Tomorrow, Ken Livingstone and Daniel Pipes will debate the motion A World Civilisation or A Clash of Civilisations. I've got tickets, but I'm not going to go and maybe the best time to try to get away with writing about this without seeing it is before the event.

I've got too much work to be able to spare the time to travel down to London. All my projects are behind schedule and I need to put in the hours. But there's another reason why I am not going to try to shuffle my commitments: the closer this event has crept, the more I find myself wishing both debaters could lose.

Because the reality is neither, and it is both. In other words, it is complicated and to see two of the extremes butt heads would be depressing even before I started to analyse the audience, and attribute motivations to them all. What are we going to gain from seeing this clash of the extremes? Increased polarisation is an inevitable outcome, indeed the entire event is an exercise in polarisation.

We do have a world civilisation. This is not meant to be exhaustive, but trace the currents that brought us, say, contemporary mathematics and you'll have to bring in ancient Hindus, Babylonian accountants, Greek philosophers, Cambridge alchemists, Islamic astronomers, Indian railway clerks, French functionaries... the thin strands of the web cover much of the globe.

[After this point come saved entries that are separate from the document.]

Simulation summary

r2SCAN+rVV10 predicts that Al$_3$ZnZr$_2$ (space group No. 194) has a volume of 17 Å³/atom.
DFT (r2SCAN) gives the (101) surface of Ca2Pt2Ge (space group C2/c) a surface energy of 0.9 J/m2.
hybrid DFT (HSE06) gives MgGe$_2$O$_5$ (space group No. 55) a calculated band gap of 4.8 eV.
DFT (r2SCAN) predicts that Zr$_4$Sr$_3$BaSe$_{12}$ (space group No. 6) has a shear modulus of 27 GPa and a Young's modulus of 69 GPa.
DFT (r2SCAN) predicts that Ru$_6$Zr$_5$Mg (space group No. 71) has an energy of formation of -0.6 eV/atom.
Boltzmann equation in r2SCAN gives Ga$_5$La$_3$O$_{12}$ (space group No. 230) a mean width of the phonons, as a share of their frequency, in r2SCAN at 300 K of 1.9 %.
hybrid DFT (HSE06) gives Al$_2$MgSe$_2$S$_2$ (space group No. 166) a calculated band gap of 3.3 eV.
DFT (r2SCAN) gives the olivine-type ScLiGeO$_4$ (121) surface a surface energy of 1.2 J/m2.
Boltzmann equation in PET-MAD, on a structure that the potential relaxed and DFT didn't gives Ca2FeH6 (space group Fm-3m) (temperature: 300) a mean lattice thermal conductivity at 300 K by the Boltzmann equation in a learned potential of 28.60 W/(m K), a lattice thermal conductivity in its best direction at 300 K by the Boltzmann equation in a learned potential of 28.60 W/(m K), a lattice thermal conductivity in its worst direction at 300 K by the Boltzmann equation in a learned potential of 28.60 W/(m K), a ratio of the best direction's lattice thermal conductivity to the worst's at 300 K by the Boltzmann equation in a learned potential of 1.00, a mean lattice thermal conductivity with one isotope of each element at 300 K by the Boltzmann equation in a learned potential of 31.42 W/(m K) and a mean width of the phonons, as a share of their frequency, at 300 K by the Boltzmann equation in a learned potential of 1.50 %.
hybrid DFT (HSE06) predicts that harmunite (Fe$_2$CaO$_4$) has a calculated least direct gap of 2.88 eV. As measured, it has a band gap of 1.9 eV (orthorhombic).
DFT (r2SCAN) predicts that Ba$_3$O$_2$Cl (space group No. 164) has a phonon-limited resistivity at 300 K along the best direction in r2SCAN of 46.10 μΩ cm, a ratio of the highest to the lowest resistivity by direction in r2SCAN of 3.93, a phonon-limited resistivity at 77 K by Ziman's formula in r2SCAN of 10.07 μΩ cm, a rise of the phonon-limited resistivity with temperature at 300 K in r2SCAN of 0.362 % per K, a Drude lifetime of the electrons at 300 K in r2SCAN of 8.4 fs and a plasma energy in r2SCAN of 3.07 eV.
r2SCAN+rVV10 predicts that As2SO6 (space group P21212) has a calculated band gap of 4.9 eV.
B3LYP gives SrLiN (space group No. 131) an energy of formation of -0.6 eV/atom.
hybrid DFT (HSE06) predicts that InBaGeF (space group No. 156) has a net moment of 0.0 μB/atom.
HSE06, on the structure from r2SCAN gives ordered Ge$_{0.25}$Si$_{0.75}$O$_2$ (space group No. 154) an electronic permittivity in HSE06 of 2.45.
DFT (r2SCAN) predicts that the V$_3$N$_2$ (131) surface (space group No. 12) has a work function of 3.5 eV.
r2SCAN+rVV10 gives SnAg$_2$Ba$_2$ (space group No. 15) a bulk modulus of 40 GPa.
DFT (r2SCAN) gives the NiSrGe$_2$ (131) surface (space group No. 63) (ISPIN = 1) a surface energy of 0.9 J/m2.
r2SCAN, for the best-conducting or the mean polarisation gives Zr2Co3Ge4 (space group Cmce) (remark: above a zero of ε1 at 0.68 eV that is too damped to count) an energy of the lowest plasmon for the best-conducting or the mean polarisation of 18.98 eV.
anisotropic Eliashberg theory in r2SCAN predicts that RuSc$_2$Si$_2$ (space group No. 12) (spin-orbit: if heavy) has a superconducting temperature by anisotropic Eliashberg theory in r2SCAN, with any correction for spin-orbit coupling of 0.7 K.
HSE06+D3 gives Bi2Te (space group P-3m1) a net moment of 0.0 μB/atom.
DFT (r2SCAN) gives the (111) surface of SrGa4O7 (space group C2/c) an ionization energy of 5.9 eV.
DFT (r2SCAN) predicts that Zn$_2$PtMn (space group No. 225) has an energy of formation of -0.5 eV/atom.
DFT (r2SCAN) gives Fe$_5$Mn$_2$ (space group No. 2) a bulk modulus of 123 GPa.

Look at the last five hundred years of art and you see Arabia, Africa, China, Japan, America, north and south, Australia...

Successful civilisations are omnivorous and voracious. The Western Roman Empire is still with us, in the form of the Papacy; they even dress as third century Imperial officials. That was accomplished by absorption, not by isolation. But imagine Rome in 100AD: people from every part of the known world walked the streets. So it is with London and New York today.

But that's not to say we don't have a clash right now, and if it is not of civilisations, then what is it? Broadly speaking, there is a world civilisation, but it doesn't cover all the world and even in the parts it seems to encompass, it isn't the main priority for everyone.

Pathan tribesmen, the Muslim Brotherhood and the Saudi religious police seem to be relatively unmoved by Joyce's experimentations with the form of the novel, Picasso's voracious appetite for artistic influences, and by twentieth-century physics. A part of the hard left has joined with them, and even soft left stragglers hang from the tails of the hard left.

Livingstone is a fellow traveller, Pipes is an ultra - nothing that has ever touched Islam can be acceptable.

I disavow both. Martin Amis put it well recently:

People of liberal sympathies, stupefied by relativism, have become the apologists for a creedal wave that is racist, misogynist, homophobic, imperialist and genocidal. To put it another way, they are up the arse of those that want them dead.
I detest the "racist, misogynist, homophobic, imperialist and genocidal" Islamists, and I detest those who are up their arses, like Ken Livingstone. But I'm not sure that Daniel Pipes is the answer.

3 comments:

A Brummie said...

What is the answer?

Anonymous said...

42

Anonymous said...

You all right there Peter? Don't go the same way as DFH.